Uncovering the spin-valley order of correlated phases in magic-angle graphene

Superconductivity in Nickelate Heterostructures
September 12, 2022

September 12, 2022 from 2:30 - 3:30 p.m.
Location: 325 Physics South & Zoom
Speaker: Ben Feldman, Stanford University

Abstract: The twist angle between adjacent two-dimensional layers provides a powerful tuning knob to tailor electronic properties. One archetypal example is magic-angle twisted bilayer graphene (MATBG), whose flat low-energy bands host a variety of broken-symmetry ground states. However, despite intensive effort, the spin and valley order of these phases and their low-energy excitations remain poorly understood. In this talk, I will describe local electronic compressibility measurements that enable us to map out the flavor phase diagram and correlated Hofstadter spectrum in MATBG. We identify intervalley-coherent insulators and spin skyrmion excitations at low magnetic fields and deduce the spin polarization of Chern insulators at high field. I will discuss the implications of these findings and how microscopic parameters affect the delicate competition between distinct correlated ground states.

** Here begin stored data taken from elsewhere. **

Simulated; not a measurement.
{"formula": "IrPd4Pt15", "space_group": "P4/mmm", "property": "Mössbauer parameters", "of": {"nucleus": "193Ir"}, "method": {"name": "r²SCAN", "program": "our DFT code", "known_error": "In our tests its isomer shifts missed 7 measured ones by 0.12 mm/s on average, of a range of 2.5, but none was in an alloy."}, "notes": ["The parameters are for atoms at rest. They are calculated with harder PAW data than usual. Velocities are for the γ ray of 73 keV. The splitting has the sign of eQVzz, for the ground level's tabulated quadrupole moment Q of +751 mb (Stone, IAEA, INDC(NDS)-0833, 2021).", "The hyperfine field rests on the calculated magnetic order, leaves out its orbital and dipolar parts, which can be as large, and isn't given as a value. It has hardly been tested at this nucleus, and may be several times off.", "The isomer shift is against Ir metal, from the density at the nucleus by a straight line that is fitted to the measured shifts of 7 sites. So few sites make the known error itself unsure, and five of them are complex ions, which we calculated in salts of our own choice. We have compared this nucleus's splitting with measurement in only one oxide, where they agreed.", "Spin–orbit coupling is left out, which can move the gradients at and beside Ir and Pt. In our tests it moved some heavy elements' by next to nothing, and Bi's in Bi₂Se₃ by over half.", "The gradients are those of the magnetic state, whose order, uneven filling of the orbitals or slight distortion can give a site a gradient or an asymmetry that the structure's symmetry forbids.", "In our repeats, our DFT code's and VASP's largest splittings of this nucleus differed by over a quarter in 8 of 34 crystals.", "The remaining notes are on the crystal's structure and ground state.", "r²SCAN can give a metal moments that are too large, or that the real one lacks, and can choose the wrong order."], "caution": "Some of these results are doubtful; see the notes after them.", "structure": {"cell": {"a": 3.93, "c": 19.608}, "sites": [["Ir", "1a", 0, 0, 0], ["Pd", "2g", 0, 0, 0.1982], ["Pd", "2g", 0, 0, 0.4002], ["Pt", "1c", 0.5, 0.5, 0], ["Pt", "2e", 0, 0.5, 0.5], ["Pt", "2h", 0.5, 0.5, 0.2001], ["Pt", "2h", 0.5, 0.5, 0.3995], ["Pt", "4i", 0, 0.5, 0.0984], ["Pt", "4i", 0, 0.5, 0.2996]], "relaxed_in": "r²SCAN", "starting_structure": "a calculated one from the Alexandria database"}, "values": {"sites": {"Ir": {"isomer_shift_mm_per_s": -0.69, "contact_hyperfine_field_T": null}}}, "ground_state": {"method": "r²SCAN", "program": "our DFT code", "energy_above_hull_meV_per_atom": 16, "magnetic_order": "ferromagnetic"}, "notes_on_the_results": {"notes": ["At Ir, a coarser mesh of k-points changes the quadrupole splitting by 0.09 mm/s.", "So its gradient, in 10²¹ V/m², isn't given as a value: Vzz = +1.58 along c and η = 0.", "At Ir the calculation gives a contact hyperfine field of −16.1 T, counted as positive along the crystal's net spin moment.", "By Löwdin's projections, Ir's d orbitals hold 7.89 electrons, and dxy + dx²−y² − (dxz + dyz)/2 − dz² is +0.05, with z along the axis of Vzz. These counts move charge from anions to cations, so they compare only between sites with like neighbours, and to about 0.03 electron. A positive imbalance makes Vzz more positive, but uneven p orbitals, which aren't counted, often outweigh it.", "The remaining notes are on the crystal's structure and ground state.", "The moments vanish in a run with spin–orbit coupling, so the magnetic order that is given may exist only without it."]}, "run_times": {"this_property": ["Our DFT code, r²SCAN single point with electric field gradients, 2 runs (20 atoms, spin-polarised, 800 eV cutoff): 3.7 min (324 k-points) and 4.2 min (676 k-points) on 16 vCPUs (Intel Xeon).", "Our DFT code, r²SCAN single point (20 atoms, 864 k-points, spin-polarised): 2.6 min on 16 vCPUs (Intel Xeon).", "Together these used 2.8 vCPU-hours."]}}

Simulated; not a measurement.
{"formula": "C4H8B8N2", "space_group": "C2/c", "property": "spin–orbit splittings at the band edges", "method": {"name": "r²SCAN with spin–orbit coupling", "program": "dft", "known_error": "In our tests on 11 semiconductors with no atom heavier than tellurium, r²SCAN's split-off energies were typically 5% under the measured ones (in Carrier and Wei, arXiv:cond-mat/0403409), while its gaps are usually too narrow, and its spin splittings have had only one test against measurement (Sakano et al., arXiv:1205.3005)."}, "notes": ["The bands, and so the gap, were made self-consistent with spin–orbit coupling, with no atom moved.", "The crystal has an inversion, which with time reversal keeps every level twofold, so no band's spins are split.", "Coordinates of k are in the reciprocal axes of the conventional cell.", "The remaining notes are on the crystal's structure and ground state.", "In a crystal of molecules, the gap in r²SCAN+rVV10 was typically 35 to 45% narrower than by G₀W₀ in our tests."], "structure": {"cell": {"a": 16.077, "b": 6.252, "c": 11.317, "beta": 129.49}, "sites": [["C", "8f", 0.0898, 0.2259, 0.2206], ["C", "8f", 0.1661, 0.2349, 0.1962], ["H", "8f", 0.0119, 0.1267, 0.6249], ["H", "8f", 0.0673, 0.3694, 0.5217], ["H", "8f", 0.1216, 0.4223, 0.8314], ["H", "8f", 0.1985, 0.0749, 0.4761], ["B", "8f", 0.0096, 0.0311, 0.1799], ["B", "8f", 0.0335, 0.3052, 0.4005], ["B", "8f", 0.0701, 0.4199, 0.2939], ["B", "8f", 0.113, 0.1437, 0.374], ["N", "8f", 0.2279, 0.2516, 0.1763]], "relaxed_in": "r²SCAN+rVV10", "starting_structure": "a measured one from the Crystallography Open Database"}, "values": {"r²SCAN_gap_without_the_coupling_eV": 4.77, "r²SCAN_gap_with_the_coupling_eV": 4.76, "valence_top_at": "Γ", "conduction_bottom_at": "zone-boundary point k = (0.5, 0.5, −0.5)", "valence_spin_splitting_meV": 0, "valence_spin_splitting_coefficient_α_eV_Å": 0, "conduction_spin_splitting_meV": 0, "conduction_spin_splitting_coefficient_α_eV_Å": 0}, "ground_state": {"method": "r²SCAN+rVV10", "program": "dft", "energy_above_hull_meV_per_atom": 450, "magnetic_order": "none"}, "notes_on_the_results": {"notes": ["Without the coupling, neither edge is a threefold level that lies clear of the other bands, so no split-off energy is given.", "The remaining notes are on the crystal's structure and ground state.", "Its volume ends 7% smaller than in the measured structure from which it began. The calculation leaves out thermal and zero-point expansion."]}, "run_times": {"this_property": ["r²SCAN single point (44 atoms, 24 k-points): 8 s on 4 vCPUs (Intel Xeon).", "r²SCAN single point (44 atoms, 96 k-points): 11 s on 16 vCPUs (Intel Xeon).", "r²SCAN single point with band energies, 2 runs (44 atoms, 24 k-points): 8 s (bands at 13 k-points) and 25 s (bands at 65 k-points) on 16 vCPUs (Intel Xeon).", "r²SCAN+SOC single point with band energies (44 atoms, 24 k-points, with a search for the band edges over many further k-points): 26 s on 16 vCPUs (Intel Xeon).", "Together these used 19 vCPU-minutes."]}}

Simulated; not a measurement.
{"formula": "Cr3Ga", "space_group": "Pm-3n", "property": "electric field gradients and quadrupole couplings", "method": {"name": "r²SCAN", "program": "dft", "known_error": "In our tests on 74 crystals, none a known magnet or with a U, 83 quadrupole couplings lay typically 10% from the measured ones, but small ones can be far off, and in four salts with nearly degenerate d orbitals Fe's Mössbauer splittings were mostly 1.6 to 3 times too large."}, "notes": ["The gradients are for atoms at rest. Vzz is the tensor's principal value of largest size. A coupling is the size of eQVzz/h, for the isotope's tabulated quadrupole moment Q (Stone, IAEA, INDC(NDS)-0833, 2021).", "The gradients are those of the magnetic state, whose order, uneven filling of the orbitals or slight distortion can give a site a gradient or an asymmetry that the structure's symmetry forbids. Where it makes a site's atoms differ, the largest is given. An NQR line leaves out the hyperfine field of that order, which would split it.", "The remaining notes are on the crystal's structure and ground state.", "r²SCAN puts the magnetic metals Cr, Fe and Co too low in energy beside many of their compounds, so one that has been made can seem unstable, most of all where that element is among its competing phases.", "r²SCAN can give a metal moments that are too large, or that the real one lacks, and can choose the wrong order.", "r²SCAN's large moments on Cr made several metals' volumes over 5% too large in our tests."], "caution": "Some of these results are doubtful; see the notes after them.", "values": {"sites": {"Cr": {"Vzz_1e21_V_per_m2": -0.74, "asymmetry": 0.38, "Vzz_axis": "at 62° to its shortest bond (to Cr)", "isotope": "53Cr", "quadrupole_coupling_size_MHz": 2.68, "highest_NQR_line_MHz": 1.37}, "Ga": {"Vzz_1e21_V_per_m2": 2.64, "asymmetry": 0.0, "isotope": "69Ga", "quadrupole_coupling_size_MHz": 10.9, "highest_NQR_line_MHz": 5.45}}}, "structure": {"cell": {"a": 4.859}, "sites": [["Cr", "6c", 0.25, 0, 0.5], ["Ga", "2a", 0, 0, 0]], "relaxed_in": "r²SCAN", "starting_structure": "a measured one from the Crystallography Open Database"}, "ground_state": {"method": "r²SCAN", "program": "dft", "energy_above_hull_meV_per_atom": 56, "magnetic_order": "antiferromagnetic"}, "notes_on_the_results": {"notes": ["By Löwdin's projections, Cr's d orbitals hold 5.02 electrons, and dxy + dx²−y² − (dxz + dyz)/2 − dz² is 0.00, with z along the axis of Vzz. These counts move charge from anions to cations, so they compare only between sites with like neighbours, and to about 0.03 electron. A positive imbalance makes Vzz more positive, but uneven p orbitals, which aren't counted, often outweigh it.", "At Ga, a coarser mesh of k-points may change the gradient by up to a quarter, or by 0.04 × 10²¹ V/m² where it is small.", "The remaining notes are on the crystal's structure and ground state.", "Its volume ends 14% larger than in the measured structure from which it began, which is beyond the usual error.", "In its magnetic order, a distortion strains the crystal by up to 0.2% and shifts atoms by up to 0.09 Å, which is averaged out in the structure that is given."]}, "run_times": {"this_property": ["r²SCAN single point with electric field gradients, 2 runs (8 atoms, spin-polarised): 50 s (2,048 k-points) and 79 s (3,456 k-points) on 16 vCPUs (AMD EPYC).", "r²SCAN single point (8 atoms, 686 k-points, spin-polarised): 90 s on 4 vCPUs (AMD EPYC).", "Together these used 40 vCPU-minutes."]}}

Bio: Ben Feldman is an Assistant Professor of Physics at Stanford University. He started at Stanford in 2018 following a Dicke postdoctoral fellowship at Princeton University in the lab of Ali Yazdani and Ph.D. work at Harvard University with Amir Yacoby. Research in the Feldman lab is focused on emergent strongly correlated and topological states, especially in 2D quantum materials. We use a mixture of cryogenic electronic transport, scanned probe microscopy, and capacitive sensing to realize, study, and control these novel phases.